High drama in the High Court

This has been a week of big decisions at the Supreme Court and critical analysis of them all over the media. Today’s decision on racial preferences is being just as hyped as the week’s earlier ones. The WSJ law blog has a compact ‘cheat sheet’ rundown of the ruling, along with a link to the actual opinion.

A few snips…

In one of the most closely watched cases this term, the Supreme Court weighed in on the issue of using race as a factor for making public school assignments.

It seems like nearly all the cases have been closely watched. This particular court is under extremely critical srutiny…and some inner tension.

In a highly charged atmosphere in the court, the justices ruled 5-4 that the plans were unconstitutional. Four justices, led by Chief Justice John Roberts, found that race can never be a factor in these kinds of decisions, with the only exception being a remedy to official segregation. Justice Anthony Kennedy was the fifth vote. Importantly, his concurring opinion didn’t reach as far as the plurality. He ruled that race can be a factor in some circumstances, although not to the extent as employed by the two school districts. Because his was the fifth and deciding vote, his more nuanced view could be the one that school districts look to in crafting new programs. It will also likely muddy how the decision is interpreted.

Not given to nuance, the media already muddy their interpretations.

Next question…

Does it overturn Brown v. Board of Education?

No. But it does reflect a deep division over Brown, the 1954 decision that abolished official school segregation and the court’s most celebrated case. The plurality today says Brown means schools can’t look at race in any circumstances. It’s a formalistic view that says racial categories are inherently invidious, regardless of their purpose.

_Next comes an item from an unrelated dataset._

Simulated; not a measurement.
{"material": "amorphous Ga₇₀Si₃₀ oxide", "nominal_atomic_percent": {"Ga": 26.42, "O": 62.26, "Si": 11.32}, "how_its_cells_were_made": "The learned potential PET-MAD-S 1.6 cooled 6 melts of about 98 atoms (starting temperature 3700 to 4200 K) at 80 to 92 K/ps, with its pressure corrected to DFT's, to 45% of their starting temperature, and then to 300 K in a few ps. VASP, in r²SCAN+rVV10 without spin, then relaxed each glass's atoms and volume at 0 K. Springs kept the hot anions from pairing. So fast a quench leaves more disorder than a real glass has, and the composition may really crystallise or unmix.", "cell": "Number 5 of 6. One cell's values scatter about the glass's.", "atoms_in_the_cell": {"Ga": 26, "O": 63, "Si": 12}, "structure": {"method": "A learned potential's quench, last relaxed in r²SCAN+rVV10 by our DFT code.", "cubic_cell_side_angstrom": 11.03, "positions_angstrom": {"Ga": [[8.03, 8.67, 5.05], [10.71, 7.88, 5.48], [3.71, 4.94, 6.86], [5.71, 10.46, 5.03], [2.84, 1.69, 2.55], [4.14, 8.26, 3.23], [8.18, 4.97, 9.58], [5.57, 2.55, 1.22], [4.11, 5.33, 2.27], [7.21, 0.91, 7.51], [9.88, 3.54, 4.03], [5.93, 6.28, 8.28], [8.54, 8.1, 9.12], [7.5, 10.56, 10.6], [6.19, 3.63, 6.79], [8.72, 3.06, 1.3], [6.06, 9.43, 7.72], [10.2, 0.22, 5.69], [10.67, 3.81, 9.91], [8.11, 5.64, 5.58], [3.51, 2.35, 8.71], [9.44, 3.28, 7.24], [2.06, 3.74, 4.72], [5.03, 3.21, 4.24], [4.65, 10.44, 1.78], [0.43, 3.76, 1.71]], "O": [[2.14, 1.51, 7.76], [8.88, 3.69, 10.63], [3.31, 2.44, 4.19], [7.07, 5.26, 7.03], [6.99, 7.84, 8.26], [3.16, 10.59, 10.76], [10.36, 10.84, 2.02], [2.83, 7.67, 4.27], [2.69, 5.19, 3.57], [4.48, 3.02, 10.94], [4.72, 9.39, 8.92], [1.53, 9.52, 9.05], [2.07, 4.39, 6.36], [7.39, 10.55, 8.7], [5.69, 0.2, 6.71], [0.02, 10.97, 7.44], [4.55, 1.19, 2.06], [9.96, 7.74, 1.46], [6.45, 5.31, 9.69], [7.52, 6.59, 1.45], [8.95, 0.49, 10.9], [3.38, 5.31, 0.64], [7.0, 0.12, 3.91], [0.6, 0.23, 10.75], [1.95, 0.15, 2.36], [10.74, 2.14, 6.44], [8.96, 7.22, 5.84], [10.74, 2.25, 8.92], [7.32, 8.22, 3.44], [4.98, 4.5, 5.48], [5.19, 3.86, 2.55], [8.41, 0.79, 6.0], [0.78, 8.5, 6.74], [9.25, 4.2, 5.61], [1.18, 8.83, 0.52], [7.62, 2.68, 7.69], [0.46, 0.35, 4.46], [9.68, 4.66, 8.44], [8.04, 8.78, 10.9], [4.54, 9.99, 3.76], [5.23, 6.68, 2.9], [4.12, 8.77, 1.5], [10.46, 2.21, 1.06], [1.31, 6.77, 2.18], [4.69, 1.03, 9.12], [4.61, 3.47, 7.75], [4.31, 6.45, 7.59], [0.46, 6.46, 4.64], [9.64, 4.29, 2.36], [6.56, 2.47, 5.06], [7.24, 2.11, 1.51], [7.4, 5.56, 3.92], [0.64, 3.36, 3.62], [6.44, 8.96, 5.91], [8.97, 1.97, 3.78], [8.97, 6.63, 10.24], [2.41, 3.51, 9.67], [2.25, 3.03, 1.39], [5.72, 10.68, 0.08], [9.98, 8.94, 8.63], [0.59, 9.01, 3.12], [9.66, 9.51, 5.17], [0.55, 4.67, 0.14]], "Si": [[0.48, 8.09, 1.76], [1.64, 10.03, 10.57], [10.35, 0.64, 0.63], [0.57, 1.53, 7.75], [7.72, 1.38, 4.57], [4.53, 10.66, 9.87], [1.78, 6.58, 3.74], [8.62, 7.42, 0.63], [0.34, 9.39, 7.98], [6.91, 6.74, 2.96], [3.06, 3.82, 0.09], [0.58, 10.65, 3.06]]}}, "density": {"method": "The volume that VASP's r²SCAN+rVV10 gave after the learned potential's quench.", "known_error": "It was 4% from the measured density (root mean square) in 45 oxide glasses and dense films.", "g_per_cm3": 3.91}, "thermal_conductivity": {"method": "Calculated by the harmonic theory of Allen and Feldman, in r²SCAN+rVV10 without spin, by our plane-wave PAW DFT code. That relaxed the cell's atoms again at its volume, to 0.003 eV/Å, and found its force constants by perturbation theory, at 500 eV and Γ. They were interpolated to 4×4×4 wavevectors, with the long-ranged forces of the Born charges. A mode's diffusivity sums its couplings to the others by the heat flux, and we gave that sum's delta function a Gaussian's standard deviation of 1.3 meV, which is four spacings of the lower half of the modes. The modes have Bose–Einstein statistics, and the structure is frozen at every temperature. Anharmonicity, the long free paths of sound waves, any electrons' heat and a film's interfaces are left out.", "known_error": "It usually reads low, and it failed its check on films. For about 55 bulk oxide glasses at room temperature, it gave a median 0.8 of the measured value, and 0.65 to 1.1 for eight in ten. About a quarter of those were measured as diffusivities, which we multiplied by our own heat capacities. For 19 oxide and nitride films the median was 0.8 too, but that range was 0.5 to 1.6, and it predicted the changes between one laboratory's films no better than assuming none. In–Zn and In–Ga–Zn oxides read 0.45 to 0.75, and no oxide of Hf or Zr could be checked. Other temperatures are nearly unchecked, and the cold values can be much lower still, as Si₃N₄'s was at 100 K.", "at_300_k_w_per_m_k": 0.634, "along_x_y_and_z_at_300_k_w_per_m_k": [0.677, 0.58, 0.646], "by_temperature_w_per_m_k": {"100 K": 0.381, "150 K": 0.487, "200 K": 0.554, "250 K": 0.6, "300 K": 0.634, "400 K": 0.679, "500 K": 0.706, "600 K": 0.722}}, "dielectric_response": {"method": "Perturbation theory in r²SCAN+rVV10 by our DFT code, on a shifted 2×2×2 mesh, with the ions' part from the harmonic modes at Γ. One soft mode can dominate that part in a cell.", "known_error": "These weren't themselves checked against measurements. In 356 oxide cells both constants were a median 2% above those of a method in VASP, whose static constant erred by about 25% against measured oxides. That one was 1.6 to 1.8 times too high for five of nine films with much La or Zr, and only 0.4 to 0.6 of the four highest measured constants, those of Nb₂O₅, SrTa₂O₆, LaLuO₃ and a bismuth borate.", "electronic_dielectric_constant": 2.86, "static_dielectric_constant": 7.77, "mean_born_charges_e": {"Ga": 2.74, "O": -1.75, "Si": 3.27}}, "run_times": ["r²SCAN+rVV10 relaxation, perturbation theory with a field and Allen–Feldman sums in our DFT code (101 atoms): 626 s on 16 vCPUs (AMD EPYC)."]}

Here’s a more direct way to say that… 

 “The way to stop discrimination on the basis of race is to stop discriminating on the basis of race,” said Chief Justice Roberts.

He can say a lot in one sentence.

For the dissenters, Brown was designed to destroy an effective caste system that made blacks inferior, and communities today should be able to try different ways to promote integration. “To invalidate the plans under review is to threaten the promise of Brown,” Justice Stephen Breyer said in dissent.

What does it say about the court?

It’s another indication about how the court is angrily dividing along ideological lines.

Who’s angry? And…why? The liberal justices, it seems, and they’re really showing it lately.

In modern times, this case reveals one of the starkest divisions in the court on social issues. Justice Breyer took nearly half an hour to read his dissent from the bench, which in the court’s theatrics is a sign of severe disagreement. That’s happened several times already this term. The opinions were also dotted with sharp language. “I must dissent,” wrote Justice Breyer, in a rare formulation. Justices usually “respectfully” dissent. At their most peeved, they’ll leave out the “respectfully.”

Breyer is peeved. As Ginsburg was in the partial birth abortion ban ruling. And O’Connor, too, even though she’s off the court.